Critical oil trade route covered by expanded war risk area

Marine insurers charge war risk premiums after port attacks


By Gabriel Olano

Shipping and maritime insurers have begun charging war risk premiums in the waters around the Middle East bunkering hub of Fujairah, UAE, following several sabotage attacks on oil tankers last month.

On May 12, four oil tankers were attacked near Fujairah, prompting the Lloyd’s Market Association’s Joint War Committee (JWC) to issue a circular five days later. The circular added the Persian Gulf and adjacent waters, including parts of the Gulf of Oman, to the list of areas under risk of “Hull War, Piracy, Terrorism and related perils,” S&P Platts reported.

According to the JWC, the premium will vary per vessel, and is not automatically added to existing insurance cover.

Neil Roberts, secretary for JWC in the Lloyd’s Market Association, said that “given the circumstances in the Persian Gulf, it would be expected that underwriters are reviewing voyages on a case-by-case basis and acting according to the risk presented.”

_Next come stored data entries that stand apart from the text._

Estimates from a network trained on simulations for possibly hypothetical materials (not first-principles results).

ML-HSE run on In₃YLa₂S₉ in Ibam finished: optical permittivity ε_opt = 6.01
ML-HSE run on MgSiP₂O₈ in P1 finished: optical permittivity ε_opt = 2.45
ML-r²SCAN run on Mg₃SeS₂ in C2/c finished: ε_∞ (r2SCAN) = 5.25
ML-HSE run on Sr2In2O2Se3 in C2/m finished: optical permittivity ε_opt = 5.48
ML-HSE run on CsK5F6 in C2/m finished: optical permittivity ε_opt = 1.96
ML-r2SCANh run on Pb₂IrF₈ in C2/m finished: optical permittivity ε_opt = 2.91
ML-r²SCAN run on BPH₄ in P3₁ finished: optical permittivity ε_opt = 2.64
ML-r2SCAN and HSE06 run on Ba3Pt3(PO4)4 in P21/c finished: optical permittivity ε_opt = 3.18
ML-r²SCAN run on SnSr₂S₄ in P2 finished: ε_∞ (r2SCAN) = 4.92
ML-r²SCAN run on TaCa₂Na₃O₆ in Fddd finished: optical permittivity ε_opt = 3.27
ML-r2SCANh run on Ga₁₅MnY₁₆O₄₈ in I422 finished: optical permittivity ε_opt = 3.94
ML-HSE run on FeMgF₅ in R3 finished: optical permittivity ε_opt = 2.18
ML-HSE run on NiMnF4 in I41md finished: optical permittivity ε_opt = 2.36
ML-r²SCAN run on ThBa₂Te₄ in Pbam finished: ε_∞ (r2SCAN) = 6.52
ML-r²SCAN run on La₃LiSiS₇ in C2/m finished: ε_∞ (r2SCAN) = 5.98
ML-r²SCAN run on BiNdO₃ in R3̄ finished: optical permittivity ε_opt = 4.79
ML-r2SCAN+U and HSE06 run on TiMnBi₂O₆ in P2₁/c finished: optical permittivity ε_opt = 6.18
ML-r²SCAN run on MgPtO3 in R-3c finished: ε_∞ (r2SCAN) = 7.32
ML-r²SCAN run on W₆Ir₂Zn₃Li₄O₂₄ in P2₁ finished: optical permittivity ε_opt = 5.81
ML-r²SCAN run on Ba24GaTe4H35Br8 in P21 finished: optical permittivity ε_opt = 3.93
ML-r2SCAN and HSE06 run on cupric molybdate (CuMoO₄) in Pnma finished: optical permittivity ε_opt = 4.12
ML-r2SCAN+U and HSE06 run on Zn₁₂Ni₁₂GePd₃S₈O₂₄ in P1 finished: optical permittivity ε_opt = 5.32
ML-r²SCAN run on Ti₁₆MgHg₇Se₄₀ in Fmm2 finished: ε_∞ (r2SCAN) = 12.7
ML-r²SCAN run on Ag₄Ti₂Ta₈Sr₃O₂₉ in P2₁/c finished: optical permittivity ε_opt = 5.32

According to the S&P Platts report, a shipowner of vessels passing through the Gulf of Oman has said that “our underwriters are already charging [war risk] premium from us.” Meanwhile, Petroleum Association of Japan president Takashi Tsukioka said that Japanese refiners have yet to see an increase in marine insurance rates.

The war risk area was expanded after Saudi Arabia said that two of its oil tankers were hit by a “sabotage attack” off the coast of Fujairah last month. Two other vessels, one UAE-flagged, and the other Norwegian-flagged, were also reportedly attacked.

Fujairah is one of the world’s most important hubs and is located very near the Strait of Hormuz, a critical chokepoint where around 30% of the world’s seaborne oil passes through, making it a strategic location for the oil trade.